▸ YOUR OBJECTIVE
Go through the entries and copy every one exactly.

▸ DATASET RECORDS
Relaxed structures: Ag2ZnSnS2Te2

In Ag2ZnSnS2Te2, every Sn atom was replaced by Si, Ti, Ge or Pb. Each began in the structure of Ag2ZnSnS2Te2, and the atoms and the lattice relaxed within its symmetry.

Ag2ZnSnS2Te2 (Fmm2), relaxed in r2SCAN0+SOC (our DFT code):
{"group": "Fmm2", "cell": {"a": 8.079, "b": 8.574, "c": 12.524}, "sites": [["Ag", "8b", 0.25, 0.25, 0.0006], ["S", "8d", 0.2475, 0, 0.6096], ["Sn", "4a", 0, 0, 0.7238], ["Te", "8c", 0, 0.2379, 0.345], ["Zn", "4a", 0, 0, 0.2106]]}

Ag2ZnSnS2Te2 (Fmm2), relaxed in LDA (CP2K):
{"group": "Fmm2", "cell": {"a": 7.978, "b": 8.486, "c": 12.207}, "sites": [["Ag", "8b", 0.25, 0.25, 0.0028], ["S", "8d", 0.2458, 0, 0.1046], ["Sn", "4a", 0, 0, 0.7223], ["Te", "8c", 0, 0.2342, 0.349], ["Zn", "4a", 0, 0, 0.2097]]}

Ag2ZnTiS2Te2 (Fmm2), relaxed in PBEsol (our DFT code):
{"group": "Fmm2", "cell": {"a": 8.005, "b": 8.438, "c": 11.761}, "sites": [["Ag", "8b", 0.25, 0.25, 0.0046], ["S", "8d", 0.2448, 0, 0.1123], ["Te", "8c", 0, 0.2372, 0.843], ["Ti", "4a", 0, 0, 0.7023], ["Zn", "4a", 0, 0, 0.2229]]}

Ag2ZnTiS2Te2 (Fmm2), relaxed in HSE06 (our DFT code):
{"group": "Fmm2", "cell": {"a": 8.079, "b": 8.5, "c": 12.208}, "sites": [["Ag", "8b", 0.25, 0.25, 0.0014], ["S", "8d", 0.2475, 0, 0.6158], ["Te", "8c", 0, 0.2388, 0.8408], ["Ti", "4a", 0, 0, 0.708], ["Zn", "4a", 0, 0, 0.2207]]}

Ag2ZnGeS2Te2 (Fmm2), relaxed in r2SCAN0+SOC (our DFT code):
{"group": "Fmm2", "cell": {"a": 7.911, "b": 8.387, "c": 12.38}, "sites": [["Ag", "8b", 0.25, 0.25, 0.0004], ["Ge", "4a", 0, 0, 0.7204], ["S", "8d", 0.2336, 0, 0.6141], ["Te", "8c", 0, 0.2469, 0.8405], ["Zn", "4a", 0, 0, 0.2146]]}

Ag2ZnPbS2Te2 (Fmm2), unstable to distortion according to a learned potential, relaxed in PBEsol (our DFT code):
{"group": "Fmm2", "cell": {"a": 7.671, "b": 8.539, "c": 13.013}, "sites": [["Ag", "8b", 0.25, 0.25, 0.0017], ["Pb", "4a", 0, 0, 0.7468], ["S", "8d", 0.2446, 0, 0.6004], ["Te", "8c", 0, 0.18, 0.3549], ["Zn", "4a", 0, 0, 0.1841]]}

Ag2ZnPbS2Te2 (Fmm2), unstable to distortion according to a learned potential, relaxed in HSE06 (our DFT code):
{"group": "Fmm2", "cell": {"a": 7.876, "b": 8.51, "c": 13.604}, "sites": [["Ag", "8b", 0.25, 0.25, 0.4999], ["Pb", "4a", 0, 0, 0.7379], ["S", "8d", 0.2471, 0, 0.6043], ["Te", "8c", 0, 0.167, 0.3579], ["Zn", "4a", 0, 0, 0.1828]]}

Ag2ZnPbS2Te2 (Fmm2), unstable to distortion according to a learned potential, relaxed in LDA (CP2K):
{"group": "Fmm2", "cell": {"a": 7.686, "b": 8.673, "c": 12.588}, "sites": [["Ag", "8b", 0.25, 0.25, 0.0056], ["Pb", "4a", 0, 0, 0.7332], ["S", "8d", 0.2435, 0, 0.0985], ["Te", "8c", 0, 0.21, 0.3514], ["Zn", "4a", 0, 0, 0.2005]]}

Ag2ZnGeS2Te2 (Fmm2), held on the lattice of Ag2ZnSnS2Te2, relaxed in r2SCAN (our DFT code):
{"group": "Fmm2", "cell": {"a": 8.092, "b": 8.62, "c": 12.509}, "sites": [["Ag", "8b", 0.25, 0.25, 0.001], ["Ge", "4a", 0, 0, 0.7192], ["S", "8d", 0.235, 0, 0.6129], ["Te", "8c", 0, 0.2467, 0.8411], ["Zn", "4a", 0, 0, 0.2157]]}

Ag2ZnGeS2Te2 (Fmm2), held on the lattice of Ag2ZnSnS2Te2, relaxed in PBEsol (our DFT code):
{"group": "Fmm2", "cell": {"a": 8.031, "b": 8.548, "c": 12.309}, "sites": [["Ag", "8b", 0.25, 0.25, 0.0018], ["Ge", "4a", 0, 0, 0.7194], ["S", "8d", 0.2395, 0, 0.61], ["Te", "8c", 0, 0.2496, 0.3443], ["Zn", "4a", 0, 0, 0.2134]]}

Ag2ZnGeS2Te2 (Fmm2), held on the lattice of Ag2ZnSnS2Te2, relaxed in HSE06 (our DFT code):
{"group": "Fmm2", "cell": {"a": 8.113, "b": 8.624, "c": 12.596}, "sites": [["Ag", "8b", 0.25, 0.25, 0.4999], ["Ge", "4a", 0, 0, 0.7189], ["S", "8d", 0.2326, 0, 0.6143], ["Te", "8c", 0, 0.2444, 0.8402], ["Zn", "4a", 0, 0, 0.2173]]}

▸ RESPONSE TO THIS TASK
Relaxed structures: Ag2ZnSnS2Te2

In Ag2ZnSnS2Te2, every Sn atom was replaced by Si, Ti, Ge or Pb. Each began in the structure of Ag2ZnSnS2Te2, and the atoms and the lattice relaxed within its symmetry.

Ag2ZnSnS2Te2 (Fmm2), relaxed in r2SCAN0+SOC (our DFT code):
{"group": "Fmm2", "cell": {"a": 8.079, "b": 8.574, "c": 12.524}, "sites": [["Ag", "8b", 0.25, 0.25, 0.0006], ["S", "8d", 0.2475, 0, 0.6096], ["Sn", "4a", 0, 0, 0.7238], ["Te", "8c", 0, 0.2379, 0.345], ["Zn", "4a", 0, 0, 0.2106]]}

Ag2ZnSnS2Te2 (Fmm2), relaxed in LDA (CP2K):
{"group": "Fmm2", "cell": {"a": 7.978, "b": 8.486, "c": 12.207}, "sites": [["Ag", "8b", 0.25, 0.25, 0.0028], ["S", "8d", 0.2458, 0, 0.1046], ["Sn", "4a", 0, 0, 0.7223], ["Te", "8c", 0, 0.2342, 0.349], ["Zn", "4a", 0, 0, 0.2097]]}

Ag2ZnTiS2Te2 (Fmm2), relaxed in PBEsol (our DFT code):
{"group": "Fmm2", "cell": {"a": 8.005, "b": 8.438, "c": 11.761}, "sites": [["Ag", "8b", 0.25, 0.25, 0.0046], ["S", "8d", 0.2448, 0, 0.1123], ["Te", "8c", 0, 0.2372, 0.843], ["Ti", "4a", 0, 0, 0.7023], ["Zn", "4a", 0, 0, 0.2229]]}

Ag2ZnTiS2Te2 (Fmm2), relaxed in HSE06 (our DFT code):
{"group": "Fmm2", "cell": {"a": 8.079, "b": 8.5, "c": 12.208}, "sites": [["Ag", "8b", 0.25, 0.25, 0.0014], ["S", "8d", 0.2475, 0, 0.6158], ["Te", "8c", 0, 0.2388, 0.8408], ["Ti", "4a", 0, 0, 0.708], ["Zn", "4a", 0, 0, 0.2207]]}

Ag2ZnGeS2Te2 (Fmm2), relaxed in r2SCAN0+SOC (our DFT code):
{"group": "Fmm2", "cell": {"a": 7.911, "b": 8.387, "c": 12.38}, "sites": [["Ag", "8b", 0.25, 0.25, 0.0004], ["Ge", "4a", 0, 0, 0.7204], ["S", "8d", 0.2336, 0, 0.6141], ["Te", "8c", 0, 0.2469, 0.8405], ["Zn", "4a", 0, 0, 0.2146]]}

Ag2ZnPbS2Te2 (Fmm2), unstable to distortion according to a learned potential, relaxed in PBEsol (our DFT code):
{"group": "Fmm2", "cell": {"a": 7.671, "b": 8.539, "c": 13.013}, "sites": [["Ag", "8b", 0.25, 0.25, 0.0017], ["Pb", "4a", 0, 0, 0.7468], ["S", "8d", 0.2446, 0, 0.6004], ["Te", "8c", 0, 0.18, 0.3549], ["Zn", "4a", 0, 0, 0.1841]]}

Ag2ZnPbS2Te2 (Fmm2), unstable to distortion according to a learned potential, relaxed in HSE06 (our DFT code):
{"group": "Fmm2", "cell": {"a": 7.876, "b": 8.51, "c": 13.604}, "sites": [["Ag", "8b", 0.25, 0.25, 0.4999], ["Pb", "4a", 0, 0, 0.7379], ["S", "8d", 0.2471, 0, 0.6043], ["Te", "8c", 0, 0.167, 0.3579], ["Zn", "4a", 0, 0, 0.1828]]}

Ag2ZnPbS2Te2 (Fmm2), unstable to distortion according to a learned potential, relaxed in LDA (CP2K):
{"group": "Fmm2", "cell": {"a": 7.686, "b": 8.673, "c": 12.588}, "sites": [["Ag", "8b", 0.25, 0.25, 0.0056], ["Pb", "4a", 0, 0, 0.7332], ["S", "8d", 0.2435, 0, 0.0985], ["Te", "8c", 0, 0.21, 0.3514], ["Zn", "4a", 0, 0, 0.2005]]}

Ag2ZnGeS2Te2 (Fmm2), held on the lattice of Ag2ZnSnS2Te2, relaxed in r2SCAN (our DFT code):
{"group": "Fmm2", "cell": {"a": 8.092, "b": 8.62, "c": 12.509}, "sites": [["Ag", "8b", 0.25, 0.25, 0.001], ["Ge", "4a", 0, 0, 0.7192], ["S", "8d", 0.235, 0, 0.6129], ["Te", "8c", 0, 0.2467, 0.8411], ["Zn", "4a", 0, 0, 0.2157]]}

Ag2ZnGeS2Te2 (Fmm2), held on the lattice of Ag2ZnSnS2Te2, relaxed in PBEsol (our DFT code):
{"group": "Fmm2", "cell": {"a": 8.031, "b": 8.548, "c": 12.309}, "sites": [["Ag", "8b", 0.25, 0.25, 0.0018], ["Ge", "4a", 0, 0, 0.7194], ["S", "8d", 0.2395, 0, 0.61], ["Te", "8c", 0, 0.2496, 0.3443], ["Zn", "4a", 0, 0, 0.2134]]}

Ag2ZnGeS2Te2 (Fmm2), held on the lattice of Ag2ZnSnS2Te2, relaxed in HSE06 (our DFT code):
{"group": "Fmm2", "cell": {"a": 8.113, "b": 8.624, "c": 12.596}, "sites": [["Ag", "8b", 0.25, 0.25, 0.4999], ["Ge", "4a", 0, 0, 0.7189], ["S", "8d", 0.2326, 0, 0.6143], ["Te", "8c", 0, 0.2444, 0.8402], ["Zn", "4a", 0, 0, 0.2173]]}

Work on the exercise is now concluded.